For Joe, his concern regarding the mental health of young people in the area was a key driver of the program.
“The program calls on local players to step up and provide the future generations of their towns with leadership around alcohol and other drugs and mental health,” Joe said.
The program set a goal of recruiting 21 senior players to volunteer their time across the seven football clubs. It was a significant challenge that they met head on, promoting the program’s ‘pilot’ stage.
Remarkably, after Joe personally visited all seven clubs for workshops, 33 peer support ambassadors signed up. These club visits explored AOD education and mental health, focussing on creating connections as a preventative health mechanism.
The volunteer peer support leaders were given identifying jackets and made a pledge to the program. Their commitment was to attend three to four training sessions, promote key messages when opportunities presented themselves, not use illegal drugs, be passionate about positively influencing their community and uphold confidentiality.
Each of these leaders then completed a First Aid Certificate, a Rural Minds Course, education on local service providers and a 21-day mental health activity in the form of a gratitude journal. They engaged in club leadership analysis and discussion, talks with local police and Good Sports policy education. Good Sports is a preventative health program managed by the Alcohol and Drug Foundation, which enables Australian community sporting clubs to create healthier and more family-friendly environments.
“Role models for youth are critical. Don’t underestimate the role sport can play in positively impacting young people.”
The LDAT has had other successes outside of training peer support leaders.
In a big win, it has helped change attitudes to alcohol sponsorship within the WACFL. There are now 22 clubs in regional WA that have removed alcohol sponsorship from player guernseys. Seven clubs now have updated and appropriate member policies through Good Sports, covering issues such as alcohol, tobacco management and safe transport practices.
The LDAT’s program was also the impetus for country football attracting a mental health sponsorship from the WA State Government, which has agreed to sponsor the League for $300,000 per year on a three-year contract.

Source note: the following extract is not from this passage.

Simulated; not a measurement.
{"formula": "PoF4", "space_group": "I4_1/amd", "property": "refractive index and optical absorption", "method": {"name": "r²SCAN with spin–orbit coupling, by independent particles, with the shift that would give HSE06's gap without the coupling, and without excitons, local fields or phonons", "program": "dft", "known_error": "In our tests it missed 15 measured gaps of compounds of Tl, Pb or Bi by 0.4 eV on average, mostly too low, and eight refractive indices were 4% too high."}, "notes": ["Each transition is smeared by 0.1 eV, which limits how well an onset is placed.", "The remaining notes are on the crystal's structure and ground state.", "Nearly all the compounds of Po from which the hull is built are copies of like elements' compounds, so a missing competing phase is likelier than usual.", "Without spin–orbit coupling, the gap in r²SCAN of a compound of Pb, Bi or Po can be far wider than the real one, as it is in PbTe and Bi₂Te₃.", "With spin–orbit coupling a gap in r²SCAN is usually too narrow, so it needn't be nearer the real one than the gap without."], "values": {"refractive_index_at_long_wavelengths": 1.85, "electronic_permittivity": 3.41, "refractive_index_at_589_nm": 1.89, "refractive_index_at_589_nm_by_polarisation": {"across c": 1.91, "along c": 1.86}, "birefringence_at_long_wavelengths": 0.046, "birefringence_at_589_nm": 0.053, "abbe_number": 24, "onset_of_direct_absorption_at_1_per_μm_eV": 4.62, "onset_above_band_gap_eV": 0.04, "onset_of_direct_absorption_at_10_per_μm_eV": 4.87, "direct_absorption_at_589_nm_per_μm": 0, "efficiency_of_an_ideal_solar_cell_0.5_μm_thick_by_direct_absorption_percent": 0.0}, "structure": {"origin_choice": 2, "cell": {"a": 6.955, "c": 5.887}, "sites": [["Po", "4a", 0, 0.75, 0.125], ["F", "16h", 0, 0.062, 0.1939]], "relaxed_in": "r²SCAN", "starting_structure": "a guess, made by putting other elements into another crystal's structure, with its cell estimated from like compounds, by learned potentials and a fit to DFT's volumes"}, "ground_state": {"method": "r²SCAN", "program": "dft", "energy_above_hull_meV_per_atom": 51, "magnetic_order": "none"}, "notes_on_the_results": {"notes": ["Every transition is moved up by 0.78 eV, which without the coupling would make the least direct gap 5.67 eV, as in HSE06. The coupling narrows r²SCAN's least direct gap by 1.05 eV, to 3.84 eV, which the shift makes 4.62 eV. It narrows r²SCAN's band gap by 1.01 eV, and the same change turns the 5.59 eV in HSE06 into 4.58 eV.", "Some polarisation reaches 1 per μm at 4.62 eV, and at 4.90 eV all of them do, a spread of 0.27 eV. By axis, it is first reached at 4.62 eV across c and 4.90 eV along c.", "Up to 12 eV, the mean ε₂, smoothed by 0.1 eV, has 5 peaks, of which the lowest in energy and the most prominent are 5.6 at 5.3 eV, 2.4 at 6.6 eV, 6.3 at 7.6 eV and 3.8 at 9.1 eV.", "Without the coupling, by the same functional and shift, absorption would reach 1 per μm at 5.67 eV, which is 0.08 eV above its band gap of 5.59 eV; the spread between polarisations would be 0.80 eV; the index at 589 nm would be 1.82; the Abbe number would be 36.2; a film's efficiency would be 0.0%.", "The remaining notes are on the crystal's structure and ground state.", "The crystal lies 51 meV per atom above another structure of this formula, one built by analogy with a form of ZrF₄, in space group P2_1/c."]}, "run_times": {"this_property": ["r²SCAN single point (10 atoms, 4×4×4 k-mesh): 4 s on 4 vCPUs (Intel Xeon).", "HSE06 single point with band energies (10 atoms, 32 k-points, bands at 2 k-points): 32 s on 16 vCPUs (Intel Xeon).", "r²SCAN+SOC single point with band energies (10 atoms, 4×4×4 k-mesh, with a search for the band edges over many further k-points): 75 s on 16 vCPUs (Intel Xeon).", "r²SCAN+SOC single point with independent-particle optics (10 atoms, 5×5×5 k-mesh, 25×25×25 k-mesh for the optics, 62 empty bands): 24 min on 32 vCPUs (Intel Xeon).", "r²SCAN single point with independent-particle optics (10 atoms, 5×5×5 k-mesh, 25×25×25 k-mesh for the optics, 31 empty bands): 4.3 min on 16 vCPUs (Intel Xeon).", "r²SCAN single point with independent-particle optics (10 atoms, 5×5×5 k-mesh, 31 empty bands, k·p interpolation between the k-points): 2.1 min on 4 vCPUs (Intel Xeon).", "Together these used 15 vCPU-hours."]}}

site is as it was before the inhibitor came. Further bonds, cross-links and reactions of a molecule's leftover ligands are left out, and only a few sorts of loss were searched.", "the_inhibitor's_fate": {"Mo(110)": {"note": "These leave out its decomposition, which has no calculated rate.", "r²SCAN+rVV10": ["stays unless it decomposes", "stays unless it decomposes", "stays unless it decomposes"], "rev-vdW-DF2": ["stays unless it decomposes", "stays unless it decomposes", "stays unless it decomposes"], "optB88-vdW": ["stays unless it decomposes", "stays unless it decomposes", "stays unless it decomposes"]}, "SiOCH": {"r²SCAN+rVV10": ["doesn't stay by the paths that were found", "doesn't stay by the paths that were found", "doesn't stay by the paths that were found"], "rev-vdW-DF2": ["doesn't stay by the paths that were found", "doesn't stay by the paths that were found", "doesn't stay by the paths that were found"], "optB88-vdW": ["doesn't stay by the paths that were found", "doesn't stay by the paths that were found", "doesn't stay by the paths that were found"], "HSE06-D3(BJ)": ["doesn't stay by the paths that were found", "doesn't stay by the paths that were found", "doesn't stay by the paths that were found"], "ωB97M-V": ["doesn't stay by the paths that were found", "doesn't stay by the paths that were found", "doesn't stay by the paths that were found"]}}, "log10_of_the_precursor's_uptake_on_Mo(110)_over_that_on_SiOCH": {"without the inhibitor": {"r²SCAN+rVV10": [3.3, 3.7, 3.9], "rev-vdW-DF2": [4.2, 4.3, 4.4], "optB88-vdW": [2.3, 2.9, 3.2], "spread": [1.9, 1.4, 1.2]}, "with a full layer wherever the inhibitor stays": {"r²SCAN+rVV10": [3.3, "1.9 to 3.7", "1.6 to 3.9"], "rev-vdW-DF2": ["1.3 to 4.2", 1.0, 0.8], "optB88-vdW": [2.3, "1.5 to 2.9", 1.2], "spread": [2.0, 2.7, 3.1]}, "with one molecule missing from each such layer": {"r²SCAN+rVV10": [3.3, 3.7, 3.9], "rev-vdW-DF2": [4.2, 4.3, 4.4], "optB88-vdW": [2.3, 2.9, 3.2], "spread": [1.9, 1.4, 1.2]}}, "at_400_C": {"the inhibitor": "By r²SCAN+rVV10, on Mo(110) the inhibitor stays unless it decomposes, and on SiOCH it doesn't stay by the paths that were found. On Mo(110) no rate is given for the layer's loss by heat. The film's own surface is like Mo(110), so in this model further doses of the inhibitor would fare on the film as they do there.", "without the inhibitor": "By r²SCAN+rVV10, on Mo(110) the precursor binds by 6.8 eV and stays, and is assumed to be taken up at every collision, which is an upper limit, as any barrier on its way in is left out. On SiOCH the precursor is taken up by reacting (O–H* + MoCl₅ → O–MoCl₄* + HCl), at about 10^0 s⁻¹. Its calculated uptake is at least tenfold faster on Mo(110) by all 3 methods. It's over 1 s⁻¹ on both by r²SCAN+rVV10 and optB88-vdW.", "with a full layer wherever the inhibitor stays": "By r²SCAN+rVV10, on Mo(110) the precursor is taken up by reacting ([C₆H₅N]H* + MoCl₅ → [C₆H₅N]MoCl₄* + HCl, where the inhibitor's group is in square brackets), at about 10^2 s⁻¹, or at about 10^4 s⁻¹ if the whole molecule, which is held as an ion, perhaps only one to a cell, but leaves within a second, is used up at once. On Mo(110) that uptake is an empty site's, but if most sites hold the whole molecule as an ion, they react at about 10^-1 s⁻¹. On SiOCH the precursor is taken up by reacting (O–H* + MoCl₅ → O–MoCl₄* + HCl), at about 10^0 s⁻¹. Its calculated uptake is at least tenfold faster on Mo(110) by all 3 methods. It's over 1 s⁻¹ on both by r²SCAN+rVV10 and optB88-vdW.", "with one molecule missing from each such layer": "By r²SCAN+rVV10, on Mo(110) the precursor binds by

An evaluation report is currently underway, which will provide a clearer picture of the impact of the LDAT’s program. If the evaluation results show that the program has been effective in reducing alcohol and other drug harms in the pilot clubs, the LDAT will develop a roll-out plan. Four leagues within the WACFL have expressed interest in joining the program already, meaning the reach could extend to hundreds more players.
Joe said there were a few things critical to the early success of the program. He noted that it’s important to document and share the vision of the LDAT, as this is key to forming partnerships. He also cautioned to not expect too much from volunteers but to approach them personally and with respect.
“Young people will volunteer if you ask them correctly. Give them the opportunity to step up and support their community,” he advised.
Partners in the LDAT are Avon Football Association, Good Sports, WA State Government, Regional Men's Health, Rural Health West, Holyoake and WA Police.